» AIM OF THE TASK
In the thread on showing that a function T from R^3 to R^2 is a linear transformation, which answer asks what the two requirements for a linear transformation are?
*** Opening of SUPPLIED TEXT ***
Question

Use the definition of linear transformation to show that the function T:R^3=>R^2 given by the formula

T(X1,X2,X3)=(2X1-X2+X3,X2-4X3) is a linear transformation

NOTE: the terms X1 and so on 1 is a subscript value

Answer 1

what are the two requirements for a linear transformation?

Answer 2

T(u+v)=T(u)+T(v)

cT(u)=T(cu)

Answer 3

whr c is any constant and u and v are elements of vector space

Answer 4

ok, so try it
let's do the scalar bit first:\[\vec u=\langle x_1,x_2,x_3\rangle\]\[\vec v=\langle y_1,y_2,y_3\rangle\]\[T(\vec u)=\langle2x_1-x_2+x_3,x_2-4x_3,\rangle\]\[c\vec u=\langle cx_1,cx_2,cx_3\rangle\]\[T(c\vec u)=\langle2cx_1-cx_2+cx_3,cx_2-4cx_3,\rangle\]is that equal to\[cT(\vec u)\] ?

Answer 5

that's true

Answer 6

right, since\[T(c\vec u)=\langle2cx_1-cx_2+cx_3,cx_2-4cx_3,\rangle=c\langle2x_1-x_2+x_3,x_2-4x_3\rangle\]jolly, so on to the next one...
why don't you try it yourself for a sec and see how it goes?

Answer 7

the confution was that we are transforming from R^3 to R2 and I was tempted to define U as an element of R3 and V as an elelment of R2 which is wrong but let me try it now

Answer 8

what if I say
To show that T(u+v)=T(u)+T(v)

since we hv u=(x1,x2,x3) v=(y1,y2,y3)
then u+v=(x1+y1,x2+y2,+x3+y3)
T(u+v)=(2(x1+y1)-(x2+y2)+(x3+y3),(x2+y2)-4(x3+y3))
=2x1-3x3,2y1-3y3
=T(u)+T(v)

Answer 9

yeah that's fine, though you may want to show T(u)+T(v) explicitly just to make it more clear

Answer 10

what is the second-to-last line though?

Answer 11

T(u+v)=(2(x1+y1)-(x2+y2)+(x3+y3),(x2+y2)-4(x3+y3))

T(u)=(2x1-x2+x3,x2-4x3)
T(v)=(2y1-y2+y3,y2-4y3)
add the components and you finish the proof

Answer 12

alryt tnx
*** Close of SUPPLIED TEXT ***
*** Opening of DATASET ENTRIES ***
DFT results

Within DD-RSH-CAM, S on the O site (6-fold site) in Sr6ZrO8 (space group Fm-3m) (S doping level: 12.5%) is found to have a calculated largest energy gap near the Fermi level of 6.186 eV and a calculated HOMO-LUMO energy gap ΔE_HL of 6.186 eV.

Simulation summary

rev-vdW-DF2 predicts that an ordered monolayer of the carboxylic acid C12H24O3 (R-COOH → RCOO* + ½ H2, R = 11-hydroxyundecyl) on pristine Mo(110) (surface density 3.58 molecules per nm², 1 in each cell) (remark: a carboxylate has bent over, and binds through its carbon too) has a number of gauche bonds in the tails of 0 per cell, a mean number of bonds to the surface of 6 per molecule, a mean bond length from the molecule's O to the surface's Mo of 2.17 Å and a mean bond length from the molecule's C to the surface's Mo of 2.40 Å.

Computed values

[r2SCAN] rhombohedral Cs2LiAl3F12 (space group R-3m): V_zz(Cs) = 1.16 ×10²¹ V/m², asymmetry parameter of the electric field gradient at Cs = 0.00, magnitude of C_Q(Cs) = 0.096 MHz, highest Cs NQR frequency = 0.021 MHz, V_zz(Li) = -0.012 ×10²¹ V/m², asymmetry parameter of the electric field gradient at Li = 0.00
*** Close of DATASET ENTRIES ***
» ANSWER AREA
Answer 1